Paint
by Chris Woodford. Last updated: August 6, 2011.
If you don't like it, paint over it. It's certainly true that paint has the power to change things. You can brighten up a room with a colorful picture in much the same way that you can make your house look more attractive with a fresh coat of paint. This is probably why we think of painting as a kind of "alchemy"—a way of using chemicals to change something we don't like into something we do. But have you ever stopped to think what paint is or how it works, what chemicals it contains and what they actually do? Let's take a closer look!
Photo: An artist's oil painting palette.
What is paint?
Paint is protection—much more than just color in a tin or a tube. You don't necessarily paint things to make them look better. You paint the outside of your home to keep the rain out. We paint cars and bicycles partly to make them look good, but also to stop the metal inside them from going rusty. On airplanes and the Space Shuttle, paint is one of the things that protects the structure when air, rushing past at high speed, creates friction and heat.

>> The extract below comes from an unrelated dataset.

InGaWO6 (P-421m), (100) surface, 4.7 Å film by mBEEF → ionization potential 8.0 eV
CsCl-type iron monosilicide by r²SCAN → density of states within about 0.4 eV of the Fermi level 0.490 states/eV per atom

What sort of chemicals are inside paint?
You might think paint is just a color chemical dissolved in a liquid to make it spread, but it's a bit more than that. Most paints actually have three main components called the pigment, the binder, and the solvent. (The binder and solvent are sometimes collectively called the vehicle.) There are also typically a number of additives to improve the paint's properties in various ways, depending on where and how it's going to be used.
Photo: Paint pigments on sale in Turkey. Photo by courtesy of Wayne Noffsinger, published on Flickr under a Creative Commons Licence.
Pigments

The pigment is the color chemical in a paint. It looks a certain color because it reflects some wavelengths of light and absorbs others (see our article on light for an explanation of how colors work). Traditionally, metal compounds (salts) are used to create different colors so, for example, titanium dioxide (a bright white chemical often found in sand) is used to make white paint, iron oxide makes yellow, red, brown, or orange paint (think of how iron turns rusty red), and chromium oxide makes paint that's green. Black (arguably not a color) comes from particles of carbon (think what your burned toast looks like and you're getting close to a color chemical known as "carbon black"). Different pigments are mixed together to make paint of any color you can imagine.

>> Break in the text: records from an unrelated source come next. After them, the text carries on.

melilite-type Na2LiBe2F7 by DFT (r2SCAN) -> electron effective mass 0.64 m_e
HoScS3 (space group Pnma) by DFT (r2SCAN) -> electron effective mass 1.20 m_e
C5H7AgO2 (space group P2_1/c) by r2SCAN+rVV10 -> electron effective mass 3.80 m_e
Cs3Cd2F7 (space group I4/mmm) by DFT (r2SCAN) -> electron effective mass 0.50 m_e
SrSnSe3 (space group Pnma) by r2SCAN+rVV10 -> electron effective mass 0.50 m_e
BaLa2S4 (space group Pnma) by r2SCAN+rVV10 -> electron effective mass 0.70 m_e
C16H12F5NO2 (space group P2_1) by r2SCAN+rVV10 -> electron effective mass 16.00 m_e
barium ruthenate (space group P3m1) by DFT (r2SCAN) -> electron effective mass 2.40 m_e
Cs7NbIn3As5 (space group P-1) by r2SCAN+rVV10 -> electron effective mass 2.00 m_e
CoSc7I12 (space group R-3) by r2SCAN+rVV10 -> electron effective mass 5.70 m_e
BaSrAs2 (space group P-62m) by r2SCAN+rVV10 -> electron effective mass 0.32 m_e
Ge4SiS6 (space group Cc) by r2SCAN+rVV10 -> electron effective mass 1.10 m_e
| Compound | Symmetry | Method | Remark | Result |
|---|---|---|---|---|
| NbV3Li3O8 | C2/m | PBEsol | - | shortest bond length from O to its first coordination sphere 2.012 Å; maximum distance from O to its first-shell neighbors 2.131 Å |
| monoclinic H2CdO2 | - | PBEsol | doubtful | shortest bond length from O to its first coordination sphere 0.987 Å |
| TiHf2GeO8 | Cm | r2SCAN | - | shortest bond length from O to its first coordination sphere 1.744 Å; maximum distance from O to its first-shell neighbors 2.260 Å |
| B-Nb2O5 | C2/c | PBEsol | - | shortest bond length from O to its first coordination sphere 1.806 Å; maximum distance from O to its first-shell neighbors 2.197 Å |
| PdSeO4 | C2/c | PBEsol | - | shortest bond length from O to its first coordination sphere 1.690 Å; maximum distance from O to its first-shell neighbors 1.694 Å |
| SiCO4 | C2 | PBEsol | - | shortest bond length from O to its first coordination sphere 1.207 Å; maximum distance from O to its first-shell neighbors 1.613 Å |
| Cu5In3O4 | Cm | PBEsol | - | shortest bond length from O to its first coordination sphere 1.781 Å; maximum distance from O to its first-shell neighbors 1.870 Å |
| V3TiO8 | P2/m | r2SCAN | - | shortest bond length from O to its first coordination sphere 1.881 Å; maximum distance from O to its first-shell neighbors 2.004 Å |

Photo: You might think white paint doesn't contain any color so it doesn't need any pigment. Actually, it needs as much pigment as any other paint. Titanium white paint is so-called because it's made with titanium dioxide pigment.
Binders
Pigments are typically solids, so you couldn't use them to paint by themselves. They'd be difficult to apply, they wouldn't spread evenly, they wouldn't stick to paper or a wall, and they'd wash straight off if they got wet. That's why paints also contain substances called binders. Their job is to glue the pigment particles to one another, but also to make them stick to the surface you're painting. Some binders are made from natural oils such as linseed oil, but most are now made from synthetic plastics. Visualize the binder as an invisible skin of plastic with a colorful pigment dispersed through it and you can see just how a paint gives a layer of protection.
Solvents
Mix a pigment and a binder and you get a thick gloopy substance that's difficult to spread. Ever tried painting a wall with treacle? That's what using a pigment and a binder is like. It's the reason why paints have a third major chemical component called the solvent. As its name suggests, a solvent is something that dissolves something else. The solvent's job is to make the pigment and binder into a thinner and less viscous (more easily flowing) liquid that will spread evenly (that's why paint solvents are sometimes called thinners). Once the paint has spread out, the solvent evaporates into the air, leaving the paint evenly applied and dry beneath it. When you apply a really nasty paint and there's a smell lingering for days while it dries, that's the solvent evaporating into the air.

Water is the best-known and most versatile solvent we have and it's widely used in water-based paints, including emulsions (for walls) and watercolor paints (for paintings). When you paint a picture with watercolors, you're using water as a solvent to dissolve some pigment on your brush that you can easily spread on the paper.
Other paints (including oil and gloss paints) use solvents made from strong organic (carbon-based) chemicals extracted from petroleum. If you leave paints sitting in tins and jars, gravity gradually separates them into their different chemical components. Typically you find the solvent sitting on top as a reasonably clear, thin fluid with the binder and pigment making up a thick, opaque sludge underneath. That's why it's always important to stir tins of paint before you use them.
Photo: Gloss paint uses oil-based solvents so it spreads evenly. It's usually much thicker and more opaque than water-based emulsion and the oily solvents have a powerful smell that can linger for days afterward. Photo by Brian M. Brooks courtesy of US Navy and Defense Imagery.
Additives
Apart from the pigment, binder, and solvent, most paints also have chemical additives of various kinds. For example, ceramic substances can be added to paints to improve their strength and durability. Fluorescent pigments added to paints make them glow in the dark. Additives in paint designed for outdoor use can help to make things waterproof and rustproof, protect against frost or sunlight, and keep them free of mold and mildew.